Wed Mar 06 22:13:25 GMT 2019






New book:

PELLUCID PAPER: POETRY AND BUREAUCRATIC MEDIA IN EARLY MODERN SPAIN

OPEN HUMANITIES PRESS

By Adam Wickberg

http://www.openhumanitiespress.org/books/titles/pellucid-paper/

/Pellucid Paper/ offers a new history of the materiality of Early Modern poetry and its relation to political power, memory and subject constitution. The book explores the broad media practices in which some of the most canonical Spanish Golden Age poetry was produced. It departs from the intersection of media theory, historiography and materiality of Early Modern culture in a radical rethinking of the nature of the relationship between the imaginary and the real using the concept of cultural techniques. Working with the operative sequences of the material and the symbolic of epistemological configurations of art, literature and power relations, it demonstrates how media and materiality were a crucial part of both the political and the aesthetic already in Early Modernity.
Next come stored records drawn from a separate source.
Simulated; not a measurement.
{"formula": "AuAsSe", "space_group": "Pca2_1", "property": "band gap under pressure", "method": {"name": "r²SCAN+rVV10, from cells of slightly less and more volume with the shape and atoms relaxed, at 0 K", "program": "dft", "known_error": "In our tests of r²SCAN on nine mostly stiff crystals without moments, the gap's dE/d ln V was on average 1.0 eV from the measured one and its dE/dP 7 meV per GPa, though a soft crystal's error per GPa can be many times that."}, "notes": ["Its molecules, chains or layers are only weakly bound to one another, so the modulus, and any slope per GPa, is rough.", "The slopes leave out spin–orbit coupling, which can change them.", "The remaining notes are on the crystal's structure and ground state.", "The crystal lies 16 meV per atom above another structure of this formula, one from our own calculations in space group Pbca."], "caution": "The crystal's structure or ground state is in some doubt; see the notes after the results.", "values": {"gap_slope_with_pressure_meV_per_GPa": -157, "gap_slope_with_log_volume_eV": 5.3, "least_direct_gap_slope_with_log_volume_eV": 3.57, "hydrostatic_bulk_modulus_GPa": 33.8}, "structure": {"cell": {"a": 8.079, "b": 5.978, "c": 5.791}, "sites": [["Au", "4a", 0.0025, 0.2413, 0], ["As", "4a", 0.1003, 0.1348, 0.3932], ["Se", "4a", 0.0964, 0.6386, 0.1003]], "relaxed_in": "r²SCAN+rVV10", "starting_structure": "a calculated one from the Open Quantum Materials Database"}, "ground_state": {"method": "r²SCAN+rVV10", "program": "dft", "energy_above_hull_meV_per_atom": 16, "band_gap_eV": 0.44, "band_gap_with_spin_orbit_eV": 0.44, "magnetic_order": "none"}, "notes_on_the_results": {"notes": ["With 2% less and more volume (steps of 0.02 in ln V), and the shape and atoms relaxed, the pressure changes by +0.74 and −0.62 GPa, which is a bulk modulus of 33.8 GPa. Each 1% of volume changes a by 0.91%, b by 0.07% and c by 0.02%.", "The r²SCAN+rVV10 gap changes by −117 meV when squeezed and by +95 meV when stretched, so dE/d ln V is 5.30 eV and dE/dP is −157.0 meV per GPa.", "The least direct gap changes by −73 meV when squeezed and by +69 meV when stretched, so its dE/d ln V is 3.57 eV and its dE/dP is −105.5 meV per GPa.", "The remaining notes are on the crystal's structure and ground state.", "In r²SCAN+rVV10, a gap as narrow as this crystal's is often half the real one, or less."]}, "run_times": {"this_property": ["r²SCAN+rVV10 relaxation in a fixed cell, 6 runs (12 atoms, 150 k-points): from 13 s (1 step) to 31 s (5 steps) on 16 vCPUs (AMD EPYC), summing to 2.4 min.", "r²SCAN+rVV10 single point with band energies, 3 runs (12 atoms, bands at 52 k-points): from 12 s (96 k-points) to 13 s (90 k-points) on 16 vCPUs (AMD EPYC), summing to 37 s.", "Together these used 47 vCPU-minutes."]}}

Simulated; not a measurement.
{"formula": "MnGeO4", "space_group": "I4_1md", "property": "a calculation that gave no result", "of": {"calculation": "magnetocrystalline anisotropy", "settings": {"functional": "r2SCAN", "self-consistent": false}}, "method": {"name": "magnetocrystalline anisotropy, for the crystal as relaxed in r²SCAN+U (U = 1.7 eV on Mn)", "program": "dft"}, "notes": ["The remaining notes are on the crystal's structure and ground state.", "In our tests on oxides, the gap in r²SCAN with a U missed measured ones by 0.5 eV on average, and was about as often too wide as too narrow.", "r²SCAN+U can choose the wrong magnetic order, or give one to a crystal that really has none."], "structure": {"cell": {"a": 6.217, "c": 5.774}, "sites": [["Mn", "4a", 0, 0, 0], ["Ge", "4a", 0, 0, 0.4986], ["O", "8b", 0, 0.3058, 0.5012], ["O", "8b", 0, 0.3062, 0.9983]], "relaxed_in": "r²SCAN+U (U = 1.7 eV on Mn)", "starting_structure": "a calculated one from the Alexandria database"}, "ground_state": {"method": "r²SCAN+U", "program": "dft", "energy_above_hull_meV_per_atom": 1, "magnetic_order": "antiferromagnetic"}, "notes_on_the_results": {"notes": ["The anisotropy is not settled, since spin–orbit coupling cants the spins or mixes the levels too strongly for second variation to hold. Second variation gives K = −0.340 MJ/m³, which isn't given as a value. Spin–orbit coupling is added to the collinear state by second variation. In r²SCAN the spin moments within atomic spheres are Mn ±2.47 μB. This calculation leaves out the U, so its moments and gap differ from the ground state's. Without spin–orbit coupling, and on a rough k-mesh, the gap is about 1.4 eV. The finest k-mesh has 384 points, with 128 empty bands and a smearing of 0.05 eV."]}, "run_times": {"this_calculation": ["r²SCAN single point with force-theorem magnetic anisotropy, 2 runs (24 atoms, 48 k-points, spin-polarised): 36 s and 2.0 min (384-point k-mesh for the non-self-consistent bands) on 16 vCPUs (AMD EPYC).", "pymatgen, Ewald sums of magnetic dipoles: 1 s on 4 vCPUs (Intel Xeon).", "Together these used 42 vCPU-minutes."]}}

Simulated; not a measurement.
{"formula": "NiPd2F8", "space_group": "C2/m", "property": "effective masses", "method": {"name": "r²SCAN+U without spin–orbit coupling or phonons, as the bare bands' conductivity masses, averaged over each edge's carriers at 300 K", "program": "The DFT code and BoltzTraP2 26.3.1"}, "notes": ["A carrier's mass is the harmonic mean over directions.", "The distance to the next band is the least at one k-point, among the states within 0.1 eV of the edge.", "The masses are averaged over magnetic domains.", "The moments are held in their order, which a real crystal may have lost at 300 K. Another order, even of nearly the same energy, can halve or double a heavy mass.", "These masses can depend strongly on the U, and with the same U two codes differed by a quarter in one of our tests. Real carriers in such a crystal may hop as small polarons, which are left out.", "The remaining notes are on the crystal's structure and ground state.", "r²SCAN+U can choose the wrong magnetic order, or give one to a crystal that really has none."], "caution": "Some of these results are doubtful; see the notes after them.", "values": {"electron_mass_mₑ": 2.1, "electron_masses_by_direction_mₑ": {"along c": 0.76, "normal to the bc plane": 8.5, "along b": 41}, "electron_density_of_states_mass_mₑ": 5.7, "effective_density_of_conduction_states_at_300_K_per_cm3": 3.4e+20, "distance_to_the_next_conduction_band_of_its_spin_eV": 0.09, "hole_mass_mₑ": 4.7, "hole_masses_by_direction_mₑ": {"normal to the ab plane": 2.0, "along a": 11, "along b": 21}, "hole_density_of_states_mass_mₑ": 8.3, "effective_density_of_valence_states_at_300_K_per_cm3": 5.9e+20, "distance_to_the_next_valence_band_of_its_spin_eV": 0.0}, "structure": {"cell": {"a": 9.021, "b": 6.589, "c": 4.544, "beta": 93.46}, "sites": [["Ni", "2a", 0, 0, 0], ["Pd", "4i", 0.375, 0, 0.7515], ["F", "4i", 0.1608, 0, 0.7329], ["F", "4i", 0.4037, 0, 0.2492], ["F", "8j", 0.1205, 0.2059, 0.2384]], "relaxed_in": "r²SCAN+U (U = 2.4 eV on Ni)", "starting_structure": "a calculated one from the Alexandria database"}, "ground_state": {"method": "r²SCAN+U", "program": "dft", "energy_above_hull_meV_per_atom": 76, "magnetic_order": "antiferromagnetic"}, "notes_on_the_results": {"notes": ["HSE06 puts a band edge in another valley, so the masses may differ from these.", "The gap of these bands, 1.22 eV, is well under HSE06's, 2.60, but HSE06 can overstate the gaps of such compounds, so either may be the nearer.", "The magnetic cell is twice as large as the crystal's primitive cell. That folds the bands, so the next band can be the same one, brought from another wavevector.", "A check of the slopes at some points suggests that the interpolation makes the holes about 8% too heavy.", "The remaining notes are on the crystal's structure and ground state.", "The crystal has moments on Pd, which has no U, and in our tests on such compounds the gap in r²SCAN+U was typically a third of HSE06's."], "on_the_method": {"known_error": "We have no test on magnets or on bands as narrow as its holes', whose masses depend strongly on the functional and the U, and whose real carriers often hop as small polarons."}}, "run_times": {"this_property": ["r²SCAN+U single point with band energies, 6 runs (22 atoms, 168 k-points, spin-polarised): from 39 s (bands at 2 k-points) to 91 s (bands at 320 k-points) on 16 vCPUs (AMD EPYC), summing to 6.1 min.", "BoltzTraP2, band interpolation and Boltzmann transport (22 atoms, 24 bands, 618 irreducible k-points): 18 s on 4 vCPUs (AMD EPYC).", "Together these used 99 vCPU-minutes."]}}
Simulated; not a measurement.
{"formula": "Zn2GeTe4", "space_group": "I-42m", "property": "effective masses", "method": {"name": "r²SCAN+rVV10 without spin–orbit coupling or phonons, as the bare bands' conductivity masses, averaged over each edge's carriers at 300 K", "program": "The DFT code and BoltzTraP2 26.3.1", "known_error": "In our tests against HSE06 with spin–orbit coupling, r²SCAN's mean masses were 8% off for the electrons of 12 semiconductors and 13% off for the holes of nine, which were mostly too light."}, "notes": ["A carrier's mass is the harmonic mean over directions.", "The distance to the next band is the least at one k-point, among the states within 0.1 eV of the edge.", "Spin–orbit coupling on its heavy atoms can change the masses markedly.", "Coordinates of k are in the reciprocal axes of the conventional cell.", "The remaining notes are on the crystal's structure and ground state.", "Without spin–orbit coupling, a narrow gap in r²SCAN+rVV10 of a compound of Sb, Te, Hg or Tl can be too wide as well as too narrow.", "With spin–orbit coupling a gap in r²SCAN+rVV10 is usually too narrow, so it needn't be nearer the real one than the gap without."], "values": {"electron_mass_mₑ": 0.48, "electron_masses_by_direction_mₑ": {"in the ab plane": 0.44, "along c": 0.57}, "electron_density_of_states_mass_mₑ": 0.46, "effective_density_of_conduction_states_at_300_K_per_cm3": 7.8e+18, "conduction_bottom_at": "zone-boundary point k = (0, 0, 1)", "distance_to_the_next_conduction_band_eV": 1.48, "hole_mass_mₑ": 0.58, "hole_masses_by_direction_mₑ": {"in the ab plane": 0.58, "along c": 0.57}, "hole_density_of_states_mass_mₑ": 1.7, "effective_density_of_valence_states_at_300_K_per_cm3": 5.3e+19, "valence_top_at": "Γ", "distance_to_the_next_valence_band_eV": 0.0}, "structure": {"cell": {"a": 6.056, "c": 11.534}, "sites": [["Zn", "4d", 0, 0.5, 0.25], ["Ge", "2a", 0, 0, 0], ["Te", "8i", 0.2398, 0.2398, 0.3828]], "relaxed_in": "r²SCAN+rVV10", "starting_structure": "a calculated one, made by putting other elements into a structure from the Materials Project or the Crystallography Open Database and relaxing it with the learned potential PET-OMat"}, "ground_state": {"method": "r²SCAN+rVV10", "program": "dft", "energy_above_hull_meV_per_atom": 17, "magnetic_order": "none"}, "run_times": {"this_property": ["r²SCAN+rVV10 single point with band energies (7 atoms, 5×5×5 k-mesh, bands at 30 k-points): 17 s on 4 vCPUs (AMD EPYC).", "r²SCAN+rVV10 single point with band energies, 5 runs (7 atoms, 5×5×5 k-mesh): from 10 s to 21 s (both of those: bands at 320 k-points) on 16 vCPUs (AMD EPYC), summing to 78 s.", "BoltzTraP2, band interpolation and Boltzmann transport (7 atoms, 4 bands, 672 irreducible k-points): 20 s on 4 vCPUs (AMD EPYC).", "Together these used 23 vCPU-minutes."]}}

It studies these operations in Early Modern Spain in the reign from Philip II to Philip IV. The development of a paper based bureaucracy as a means of sustaining large-scale power relations bridging distances in space and time forms the locus of the book. /Pellucid Paper/ is informed by German Media theory and specifically the more recent developments of Cultural Techniques, which enables a fresh and imaginative take on Early Modern culture. The book offers a radical account of the dynamic relationship between the death oriented aesthetics of vanitas, techniques and media of storage and a form of mediated presence that permeates the inseparable spheres of the political and the aesthetic.

Endorsments:

//

/I read Adam Wickberg’s Pellucid Paper as the decisive archeological reconstruction of the incipient movements in an era of media history that is now approaching its end. It was the moment in which the Spanish imperial bureaucracy profoundly transformed the relation, so foundational for western culture, between knowledge and texts, by introducing the regular use of paper. In concentrating on this process, Wickberg weaves together a wealth of initiated knowledge with a sophisticated level  of philosophical reflection and thus demonstrates what Media studies have become capable of achieving today - without ever having lived up to this potential before./

//

Hans Ulrich Gumbrecht, Albert Guérard Professor in Literature, Emeritus, Stanford University

/This book is extremely lively, intelligent and very pleasant to read. It approaches problems which are now fashionable among scholars and critics, but it is never anachronistic. It discusses its issues with scientific rigour. On the whole, this very stimulating and interesting book deserves to be read not only by specialists of Early Modern Spain, of Renaissance and Baroque poetry, but also more broadly by anyone interested in new methods in the field of Humanities. /

Mercedes Blanco, Professor of Spanish Golden Age literature, Paris Sorbonne IV

Author Bio

Adam Wickberg is a Postdoctoral fellow in Media history at the Environmental Humanities Lab at the KTH Royal Institute of Technology in Stockholm and a visiting scholar at the Max Planck Institute for History of Science in Berlin (MPWIG I). His current research concerns the Early Modern media history of the Anthropocene, where he traces the global changes of long distance governing of nature brought about by early Spanish colonialism.